Backend Examples 🚧

from siuba import _, group_by, filter, show_query, tbl
from siuba.sql import LazyTbl
from siuba.data import cars

from sqlalchemy import create_engine

Demo query

We’ll use the following lazy pipe to demonstrate each backend. It groups by the cyl column, then filters by mpg.

filter_mpg = (
    _
    >> group_by(_.cyl)
    >> filter(_.mpg < _.mpg.mean())
)

For example, here is the pipe called on pandas data.

cars >> filter_mpg

(grouped data frame)

cyl mpg hp
2 4 22.8 93
5 6 18.1 105
... ... ... ...
30 8 15.0 335
31 4 21.4 109

16 rows × 3 columns

duckdb

engine = create_engine("duckdb:///:memory:")
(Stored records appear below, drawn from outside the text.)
A neutral barium vacancy in Ba2MnO4 in I4/mmm, no. 139 (Ba-rich limit) was studied in ML-DFT-r2SCAN, where its formation energy E_f equals 8.55 eV.

BiInO2F2 in P2/c was studied in ML-r2SCAN+rVV10, where its estimated VBM–CBM gap equals 3.22 eV.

{"formula": "amorphous As24Ge35Se29Te12", "xc": "ML-r2SCAN+D3", "remark": "a learned potential made the glass", "formation energy [eV/atom]": -0.01}
{"formula": "amorphous Ti73Ge17Ga10 oxide", "xc": "ML-r2SCAN with HSE06's shift", "remark": "a learned potential made the glass; this method failed a lab check", "predicted Tauc gap [eV]": 4.13}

Properties predicted by machine learning for known or invented materials (not calculations).

* monoclinic Ba5PbS6 in C2/m: ML-r2SCAN + spin-orbit coupling conduction-band spin splitting 0.0 meV
* monoclinic C4H10I2N10Zn in C2/c: ML-r2SCAN + spin-orbit coupling conduction-band spin splitting 0.0 meV
* rhombohedral BaHgAsBr in R3m: ML-r2SCAN + spin-orbit coupling conduction-band spin splitting 1.9 meV
* P14H10S5 in P-1: ML-r2SCAN + spin-orbit coupling conduction-band spin splitting 0.0 meV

tbl_cars_duckdb = tbl(engine, "cars", cars)
/opt/hostedtoolcache/Python/3.9.16/x64/lib/python3.9/site-packages/duckdb_engine/__init__.py:229: DuckDBEngineWarning: duckdb-engine doesn't yet support reflection on indices
  warnings.warn(
tbl_filtered = tbl_cars_duckdb >> filter_mpg
tbl_filtered
# Source: lazy query
# DB Conn: Engine(duckdb:///:memory:)
# Preview:
cyl mpg hp
0 4 22.8 93
1 4 24.4 62
2 4 22.8 95
3 4 21.5 97
4 4 26.0 91

# .. may have more rows

q = tbl_filtered >> show_query(simplify=True)
SELECT anon_1.cyl, anon_1.mpg, anon_1.hp 
FROM (SELECT *, cars_1.mpg < avg(cars_1.mpg) OVER (PARTITION BY cars_1.cyl) AS win1 
FROM cars AS cars_1) AS anon_1 
WHERE anon_1.win1

sqlite

engine = create_engine("sqlite:///:memory:")
cars.to_sql("cars", engine, index=False)

tbl_cars_sqlite = tbl(engine, "cars")
tbl_filtered = tbl_cars_sqlite >> filter_mpg
tbl_filtered
/home/runner/work/siuba.org/siuba.org/src/siuba/siuba/sql/utils.py:85: SAWarning: Class AggOver will not make use of SQL compilation caching as it does not set the 'inherit_cache' attribute to ``True``.  This can have significant performance implications including some performance degradations in comparison to prior SQLAlchemy versions.  Set this attribute to True if this object can make use of the cache key generated by the superclass.  Alternatively, this attribute may be set to False which will disable this warning. (Background on this error at: https://sqlalche.me/e/14/cprf)
  return self.connectable.execute(*args, **kwargs)
# Source: lazy query
# DB Conn: Engine(sqlite:///:memory:)
# Preview:
cyl mpg hp
0 4 22.8 93
1 4 24.4 62
2 4 22.8 95
3 4 21.5 97
4 4 26.0 91

# .. may have more rows

q = tbl_filtered >> show_query(simplify=True)
SELECT anon_1.cyl, anon_1.mpg, anon_1.hp 
FROM (SELECT *, cars_1.mpg < avg(cars_1.mpg) OVER (PARTITION BY cars_1.cyl) AS win1 
FROM cars AS cars_1) AS anon_1 
WHERE anon_1.win1 = 1

bigquery

bigquery is thoroughly tested, but needs to be added to this page!

mysql

mysql is thoroughly tested, but needs to be added to this page!

postgresql

postgresql is thoroughly tested, but needs to be added to this page!

snowflake

snowflake is thoroughly tested, but needs to be added to this page!